NOTWITHSTANDING THIS REPORT OR ANY DISCUSSIONS CONCERNING A LOT, ALL LOTS ARE OFFERED AND SOLD AS IS" IN ACCORDANCE WITH THE CONDITIONS OF BUSINESS PRINTED IN THE SALE CATALOGUE."
Catalogue Note
By the 1920s European Modernism had opened up a huge variety of aesthetic directions. For Ghika, however, it was the synthetic Cubism of Picasso and Braque that proved decisive. Here he recognised the same principles that underlay the Byzantine art that he cherished: strictness, the geometric, hierarchy (in Marina Lambraki-Plaka, ed., Four Centuries of Greek Painting, Athens, 1999, p. 139). Upon this correspondence he built a uniquely Hellenic form of Cubism that fused traditional Greek heritage with Parisian avant-garde.

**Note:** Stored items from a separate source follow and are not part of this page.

Calculated properties

## antipolar orthorhombic (Pbca) HfO2 with Al on 12.5% of the cation sites and compensating vacancies on 3.12% of the O sites, with the dopants filling adjacent cation planes in turn, normal to the polar phase's b axis, unstrained Hf₂₈Al₄O₆₂ supercell
DFT (r2SCAN) results
remark: not checked against measurements
energy relative to the polar orthorhombic Pca2_1 phase: 11.0 meV per formula unit

## tetragonal (P42/nmc) ZrO₂ doped with Ge on 6.25% of the cation sites, plus uncompensated vacancies on 3.12% of the O sites, no applied stress, one SQS realization with cell contents Zr₃₀Ge₂O₆₂
DFT (PBEsol) results
remark: the same calculation in r2SCAN+rVV10 missed its lab check
energy relative to the polar orthorhombic Pca2_1 phase: -12.7 meV per formula unit

## antipolar orthorhombic (Pbca) HfO₂ with Si on 3.12% of cation sites and uncompensated O vacancies on 3.12% of O sites, no applied stress, one SQS realization with cell contents Hf₃₁SiO₆₂
DFT (PBEsol) results
remark: not checked against measurements
energy relative to the polar orthorhombic Pca2_1 phase: -25.4 meV per formula unit

## P42/nmc HfO₂ with 12.5 cation% Ce layered plane by plane into adjacent cation planes normal to the polar phase's b-axis, unstrained Hf₂₈Ce₄O₆₄ supercell
HSE06 on r²SCAN+rVV10 geometries results
remark: the same calculation in r2SCAN+rVV10 missed its lab check
energy relative to the polar orthorhombic Pca2_1 phase: 50.9 meV per formula unit

## tetragonal Hf₀.₅Zr₀.₅O₂ (P42/nmc) whose cation sites are 6.25% Y and 3.12% Ce and whose O sites are 1.56% vacant for charge compensation, no applied stress, one SQS realization with cell contents Zr₁₅Hf₁₄Y₂CeO₆₃
DFT (PBEsol) results
remark: the same calculation in r2SCAN+rVV10 missed its lab check
energy relative to the polar orthorhombic Pca2_1 phase: 11.5 meV per formula unit

## antipolar o-Hf₀.₅Zr₀.₅O₂ (Pbca) containing 6.25% La and 6.25% Ga on a cation basis plus compensating V_O on 3.12% of the O sublattice, no applied stress, one SQS realization with cell contents Hf₁₄Zr₁₄La₂Ga₂O₆₂
DFT (PBEsol) results
remark: not checked against measurements
energy relative to the polar orthorhombic Pca2_1 phase: -1.0 meV per formula unit

## monoclinic (P21/c) HfO2 with La on 3.12% of the cation sites, Gd on 3.12% of the cation sites and compensating vacancies on 1.56% of the O sites, stress-free, one quasi-random Hf30LaGdO63 cell
HSE06 on r²SCAN+rVV10 geometries results
remark: not checked against measurements
energy relative to the polar orthorhombic Pca2_1 phase: -49.0 meV per formula unit

## non-polar orthorhombic (Pbcn) HfO2 with Zn on 9.38% of the cation sites and compensating vacancies on 4.69% of the O sites, stress-free, one quasi-random Hf29Zn3O61 cell
HSE06 on r²SCAN+rVV10 geometries results
remark: not checked against measurements
energy relative to the polar orthorhombic Pca2_1 phase: 59.9 meV per formula unit

## monoclinic ZrO₂, space group P21/c, doped with chromium (6.25% of cation sites) and containing 1.56% compensating oxygen vacancies, no applied stress, one SQS realization with cell contents Zr₃₀Cr₂O₆₃
r²SCAN+rVV10 results
remark: not checked against measurements
energy relative to the polar orthorhombic Pca2_1 phase: -31.6 meV per formula unit

## monoclinic ZrO₂, space group P21/c, doped with erbium (18.8% of cation sites) and containing 4.69% compensating oxygen vacancies, no applied stress, one SQS realization with cell contents Zr₂₆Er₆O₆₁
r²SCAN+rVV10 results
remark: not checked against measurements; the polar phase is strongly distorted; a more distorted form of the stress-free polar phase is lower
energy relative to the polar orthorhombic Pca2_1 phase: -8.7 meV per formula unit

## monoclinic (P21/c) ZrO2 with Al on 6.25% of the cation sites and compensating vacancies on 1.56% of the O sites, stress-free, one quasi-random Zr30Al2O63 cell
DFT-LDA results
remark: not checked against measurements
energy relative to the polar orthorhombic Pca2_1 phase: -30.7 meV per formula unit

## monoclinic (P21/c) ZrO2 with Ge on 6.25% of the cation sites, with the dopants filling adjacent cation planes in turn, normal to the polar phase's c axis, stress-free, Zr30Ge2O64 cell
DFT-LDA results
remark: not checked against measurements
energy relative to the polar orthorhombic Pca2_1 phase: -36.2 meV per formula unit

First-principles data

SevenNet-l3i5 (machine-learned potential) gives InFe3O6 (space group R3) a C44 of 67.42 GPa, a Poisson's ratio (Voigt–Reuss–Hill average) of 0.326, a polycrystalline longitudinal sound velocity of 6.888 km s⁻¹, a polycrystalline shear wave velocity of 3.498 km s⁻¹ and a θ_D from elastic constants of 521.6 K.
GFN1-xTB (tight binding) predicts that ordered Sn0.8Si0.2 (space group R-3m) has a C44 of 9.91 GPa, a Poisson's ratio (Voigt–Reuss–Hill average) of 0.442, a Vickers hardness (empirical model) of 1.057 GPa, a polycrystalline longitudinal sound velocity of 3.567 km s⁻¹, a polycrystalline shear wave velocity of 1.148 km s⁻¹ and a θ_D from elastic constants of 123.3 K.
LDA predicts that zirconium monogermanide (ZrGe) (space group Fm-3m) has a C44 of 25.70 GPa.
PET-OMAD-S (machine-learned potential) predicts that Zn3SeTe2 (space group P-3m1) has a C44 of 36.02 GPa, a Poisson's ratio (Voigt–Reuss–Hill average) of 0.315, a polycrystalline longitudinal sound velocity of 3.832 km s⁻¹, a polycrystalline shear wave velocity of 1.993 km s⁻¹ and a θ_D from elastic constants of 239.9 K.
GFN1-xTB (tight binding) predicts that Sn2GeSi (space group R3m) has a C44 of 15.52 GPa, a Poisson's ratio (Voigt–Reuss–Hill average) of 0.369, a Vickers hardness (empirical model) of 2.139 GPa, a polycrystalline longitudinal sound velocity of 3.670 km s⁻¹, a polycrystalline shear wave velocity of 1.673 km s⁻¹ and a θ_D from elastic constants of 185.5 K.
PET-OMat-S (machine-learned potential) gives In3Ga2P5 (space group R3m) a C44 of 31.77 GPa.
EAM (force field) predicts that Ti2AlCu (space group P4/mmm) has a C44 of 50.69 GPa, a Poisson's ratio (Voigt–Reuss–Hill average) of 0.355, a polycrystalline longitudinal sound velocity of 5.067 km s⁻¹, a polycrystalline shear wave velocity of 2.399 km s⁻¹ and a θ_D from elastic constants of 318.8 K.
PET-MAD-S 1.6 (machine-learned potential) gives ordered Nb0.5Ta0.5B (space group P4/mmm) (constrained to the NbTaC2 lattice) a C44 of 137.5 GPa, a Poisson's ratio (Voigt–Reuss–Hill average) of 0.225, a polycrystalline longitudinal sound velocity of 6.909 km s⁻¹, a polycrystalline shear wave velocity of 4.114 km s⁻¹ and a θ_D from elastic constants of 606.0 K.
PET-MAD-S 1.6 (machine-learned potential) predicts that InAl2P3 (space group P3m1) has a C44 of 34.79 GPa.
PET-OMat-S (machine-learned potential) gives Sn2SSe (space group R-3m) (on the lattice of Pb2SSe) a C44 of 28.76 GPa, a Poisson's ratio (Voigt–Reuss–Hill average) of 0.247, a polycrystalline longitudinal sound velocity of 3.529 km s⁻¹, a polycrystalline shear wave velocity of 2.046 km s⁻¹ and a θ_D from elastic constants of 221.2 K.
MACE-MPA-0 (machine-learned potential) predicts that Ti3Ir3GeSi2 (space group P-62m) has a C44 of 96.47 GPa, a Poisson's ratio (Voigt–Reuss–Hill average) of 0.330, a polycrystalline longitudinal sound velocity of 5.272 km s⁻¹, a polycrystalline shear wave velocity of 2.658 km s⁻¹ and a θ_D from elastic constants of 360.4 K.
MACE-MPA-0 (machine-learned potential) predicts that LuSi2NbO8 (space group I-4m2) has a C44 of 82.69 GPa, a Poisson's ratio (Voigt–Reuss–Hill average) of 0.306, a polycrystalline longitudinal sound velocity of 7.515 km s⁻¹, a polycrystalline shear wave velocity of 3.975 km s⁻¹ and a θ_D from elastic constants of 591.9 K.
SevenNet-l3i5+D3(BJ) (machine-learned potential) predicts that B2NP (space group P-6m2) (remark: doubtful: it relaxed to a cell whose proportions differ from the given one's by over 8%) has a C44 of 4.43 GPa.
PET-OMAD-S+D3(BJ) (machine-learned potential) gives tripotassium arsenide (K3As) (space group P6_3/mmc) a C44 of 6.00 GPa, a Poisson's ratio (Voigt–Reuss–Hill average) of 0.268, a polycrystalline longitudinal sound velocity of 3.390 km s⁻¹, a polycrystalline shear wave velocity of 1.909 km s⁻¹ and a θ_D from elastic constants of 196.0 K.
r2SCAN predicts that Au (space group Fm-3m) has a C44 of 25.53 GPa, a Poisson's ratio (Voigt–Reuss–Hill average) of 0.444, a polycrystalline longitudinal sound velocity of 3.090 km s⁻¹, a polycrystalline shear wave velocity of 0.979 km s⁻¹ and a θ_D from elastic constants of 127.8 K. In the lab, it shows a C44 of 42 GPa (fcc), a Poisson's ratio of 0.42, a longitudinal speed of sound of 3104 m/s, or 3.104 km/s, a transverse speed of sound of 1.2 km/s (polycrystal, 295 K) and a Debye temperature of 175 K (from electrical resistivity).
RPBE gives magnesium tin nitride (MgSnN2) (space group P3m1) (remark: doubtful) a C44 of 43.06 GPa, a Poisson's ratio (Voigt–Reuss–Hill average) of 0.282, a polycrystalline longitudinal sound velocity of 5.986 km s⁻¹, a polycrystalline shear wave velocity of 3.299 km s⁻¹ and a θ_D from elastic constants of 442.3 K.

By confusing the reading of space, Night Outside a Church takes on the role of pure representation: the analysis and synthesis of the observer's view of objects in space. A nocturnal streetscene becomes a fragmented set within the confines of the canvas; layer upon layer of both pigment and visually descriptive devices build up the scene, and the architectural elements of the composition are united in a disjointed yet evocative and decorative fashion. Each recognisable constituent is superimposed upon yet another constituent or a motif taken from Ghika's Hellenic and Byzantine aesthetic vocabulary.
Not only one of the fathers of Greek modernist painting, Ghika would extend his decorative, planar and Byzantine and Cubist-inspired aesthetic to the world of writing, book illustration, costume design and importantly, stage design. Joint ventures with the Marika Kotopouli Theatre (1937), the New School of Dramatic Art (1938), the National Theatre (1950), the Modern Greek Ballet of Rallou Manou (1950), the Matei School (1952) and Covent Garden in London (1961), were experiences which both complimented and reinforced his acute sense of spatial design and the decorative surface.